“This is an irruption likely tied to a drop in the lemming population in the Arctic this summer and fall,” said Mark Robbins, an ornithologist at the University of Kansas who also works with Audubon Christmas Bird Counts in Missouri.
The maps on eBird, a cooperative online effort by birders and researchers to track sightings for all species, shows several snowy owls have been seen across north Missouri and a few in central and southern Missouri. Snowy owls are among the largest owls and named for their white coloration. Adult males are mostly white. Females and younger owls can have black barring as well as white. Snowy owls can have wingspans topping four feet. Harry Potter’s owl was a snowy owl.
A male snowy owl arrived at the Riverlands Migratory Bird Sanctuary near the Mississippi River north of St. Louis on Nov. 9, said Ken Buchholz, director for the Audubon Center at Riverlands. A female appeared during the Thanksgiving holiday week. A snowy owl was spotted at Loess Bluffs National Wildlife Refuge on the western side of the state in recent weeks.
Snowy owls last appeared in Missouri and Kansas in noticeable numbers during the winter of 2011-2012. The majority of those where age could be determined were young birds, according to a scientific paper on the irruption that Robbins helped compile. In the 2011-2012 irruption, experts found and examined some owls that died. Most owls examined were emaciated, suggesting they were having difficulty finding prey for food in unfamiliar habitat.
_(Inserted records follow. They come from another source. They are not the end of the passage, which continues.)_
{"formula": "1L-GeS/1L-HfS₂", "xc": "r²SCAN+rVV10 with HSE06 band edges", "remark": "this method failed a lab check: barrier for holes", "hole barrier from the bottom layer into the top layer [eV]": -1.23}
{"formula": "1L-W₀.₂₅Mo₀.₇₅S₂/1L-HfSe₂", "xc": "r²SCAN+rVV10 with HSE06 band edges", "remark": "this method failed a lab check: barrier for holes", "hole barrier from the bottom layer into the top layer [eV]": 0.267}
{"formula": "1L-PtSTe/1L-ZrSeS", "xc": "r²SCAN+rVV10 with HSE06 band edges", "remark": "unreliable, as it has next to no gap; this method failed a lab check: barrier for holes", "hole barrier from the bottom layer into the top layer [eV]": -1.07}
{"formula": "1L-TeO₂/1L-InSe", "xc": "r²SCAN+rVV10 with HSE06 band edges", "remark": "this method failed a lab check: barrier for holes", "hole barrier from the bottom layer into the top layer [eV]": 0.159}
{"formula": "1L-PtS₂/1L-GeH", "xc": "r²SCAN+rVV10 with HSE06 band edges", "remark": "this method failed a lab check: barrier for holes", "hole barrier from the bottom layer into the top layer [eV]": 1.79}
{"formula": "1L-SnSe₂/1L-MoS₂", "xc": "r²SCAN+rVV10 with HSE06 band edges", "remark": "this method failed a lab check: barrier for holes", "hole barrier from the bottom layer into the top layer [eV]": 0.271}
{"formula": "1L-CdCl₂/1L-In2Se3-oct", "xc": "r²SCAN+rVV10 with HSE06 band edges", "remark": "this method failed a lab check: barrier for holes", "hole barrier from the bottom layer into the top layer [eV]": 2.04}
{"formula": "1L-PtTeSe/1L-ZrSSe", "xc": "r²SCAN+rVV10 with HSE06 band edges", "remark": "this method failed a lab check: barrier for holes", "hole barrier from the bottom layer into the top layer [eV]": -0.619}
{"formula": "1L-PtSe₂/1L-PtTeSe", "xc": "r²SCAN+rVV10 with HSE06 band edges", "remark": "this method failed a lab check: barrier for holes", "hole barrier from the bottom layer into the top layer [eV]": 0.276}
{"formula": "1L-PbO/1L-InSe", "xc": "r²SCAN+rVV10 with HSE06 band edges", "remark": "this method failed a lab check: barrier for holes", "hole barrier from the bottom layer into the top layer [eV]": -0.948}
{"formula": "WSi2N4 on MoSi2N4", "xc": "r²SCAN+rVV10 with HSE06 band edges", "remark": "this method failed a lab check: barrier for holes", "hole barrier from the bottom layer into the top layer [eV]": -0.293}
{"formula": "Mo0.75W0.25Se2 on ZrS2", "xc": "r²SCAN+rVV10 with HSE06 band edges", "remark": "this method failed a lab check: barrier for holes", "hole barrier from the bottom layer into the top layer [eV]": -1.40}
{"formula": "WS2 on PtSeTe", "xc": "r²SCAN+rVV10 with HSE06 band edges", "remark": "this method failed a lab check: barrier for holes", "hole barrier from the bottom layer into the top layer [eV]": 0.954}
{"formula": "1L-LaOBr/1L-Bi₂Se₃", "xc": "r²SCAN+rVV10 with HSE06 band edges", "remark": "this method failed a lab check: barrier for holes", "hole barrier from the bottom layer into the top layer [eV]": 1.60}
{"formula": "1L-SnS/1L-PbI₂", "xc": "r²SCAN+rVV10 with HSE06 band edges", "remark": "this method failed a lab check: barrier for holes", "hole barrier from the bottom layer into the top layer [eV]": -1.71}
{"formula": "SnO on In2Se3-oct", "xc": "r²SCAN+rVV10 with HSE06 band edges", "remark": "this method failed a lab check: barrier for holes", "hole barrier from the bottom layer into the top layer [eV]": -0.556}
{"formula": "1L-CF/1L-PtTeS", "xc": "r²SCAN+rVV10 with HSE06 band edges", "remark": "this method failed a lab check: barrier for holes", "hole barrier from the bottom layer into the top layer [eV]": 2.39}
{"formula": "1L-SnSb₂Te₄/1L-MoSi₂N₄", "xc": "r²SCAN+rVV10 with HSE06 band edges", "remark": "this method failed a lab check: barrier for holes", "hole barrier from the bottom layer into the top layer [eV]": -1.04}
{"formula": "1L-AlOCl/1L-WSeTe", "xc": "r²SCAN+rVV10 with HSE06 band edges", "remark": "this method failed a lab check: barrier for holes", "hole barrier from the bottom layer into the top layer [eV]": 4.29}
{"formula": "CF on WTe2", "xc": "r²SCAN+rVV10 with HSE06 band edges", "remark": "this method failed a lab check: barrier for holes", "hole barrier from the bottom layer into the top layer [eV]": 4.20}
{"formula": "Cu2WS4 on BiOBr", "xc": "r²SCAN+rVV10 with HSE06 band edges", "remark": "this method failed a lab check: barrier for holes", "hole barrier from the bottom layer into the top layer [eV]": -1.56}
{"formula": "1L-MoSSe/1L-WTeSe", "xc": "r²SCAN+rVV10 with HSE06 band edges", "remark": "this method failed a lab check: barrier for holes", "hole barrier from the bottom layer into the top layer [eV]": 0.196}
{"formula": "1L-MoSi₂N₄/1L-Cu₂WS₄", "xc": "r²SCAN+rVV10 with HSE06 band edges", "remark": "this method failed a lab check: barrier for holes", "hole barrier from the bottom layer into the top layer [eV]": -0.398}
{"formula": "1L-CdBr₂/1L-HfSSe", "xc": "r²SCAN+rVV10 with HSE06 band edges", "remark": "this method failed a lab check: barrier for holes", "hole barrier from the bottom layer into the top layer [eV]": 1.70}
{"formula": "1L-SnS/1L-PdSe₂", "xc": "r²SCAN+rVV10 with HSE06 band edges", "remark": "this method failed a lab check: barrier for holes", "hole barrier from the bottom layer into the top layer [eV]": -0.681}
{"formula": "ZrNCl on TiNBr", "xc": "r²SCAN+rVV10 with HSE06 band edges", "remark": "this method failed a lab check: barrier for holes", "hole barrier from the bottom layer into the top layer [eV]": 0.453}
{"formula": "1L-phosphorene/1L-SnSe", "xc": "r²SCAN+rVV10 with HSE06 band edges", "remark": "this method failed a lab check: barrier for holes", "hole barrier from the bottom layer into the top layer [eV]": 0.618}
{"formula": "1L-MoSeS/1L-Cu₂WS₄", "xc": "r²SCAN+rVV10 with HSE06 band edges", "remark": "this method failed a lab check: barrier for holes", "hole barrier from the bottom layer into the top layer [eV]": -0.0488}
{"formula": "MgI2 on MoTe2", "xc": "r²SCAN+rVV10 with HSE06 band edges", "remark": "this method failed a lab check: barrier for holes", "hole barrier from the bottom layer into the top layer [eV]": 1.72}
{"formula": "1L-LaOI/1L-BiBrTe", "xc": "r²SCAN+rVV10 with HSE06 band edges", "remark": "this method failed a lab check: barrier for holes", "hole barrier from the bottom layer into the top layer [eV]": 1.09}
{"formula": "1L-WSi₂N₄/1L-CdI₂", "xc": "r²SCAN+rVV10 with HSE06 band edges", "remark": "this method failed a lab check: barrier for holes", "hole barrier from the bottom layer into the top layer [eV]": -0.965}
{"formula": "ZrNCl on ZrSe2", "xc": "r²SCAN+rVV10 with HSE06 band edges", "remark": "this method failed a lab check: barrier for holes", "hole barrier from the bottom layer into the top layer [eV]": 1.39}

People are urged to minimize disturbance of the snowy owls, as they are already stressed due to food shortage in their normal winter habitat.
These tundra dwellers normally feed on lemmings, ptarmingan, and waterfowl. They especially rely on lemmings. When lemming populations are high, snowy owl populations rise. The owls move south when lemming populations crash. In Missouri, they prefer grasslands as habitat and may eat rodents, rabbits, squirrels, waterfowl, and other birds.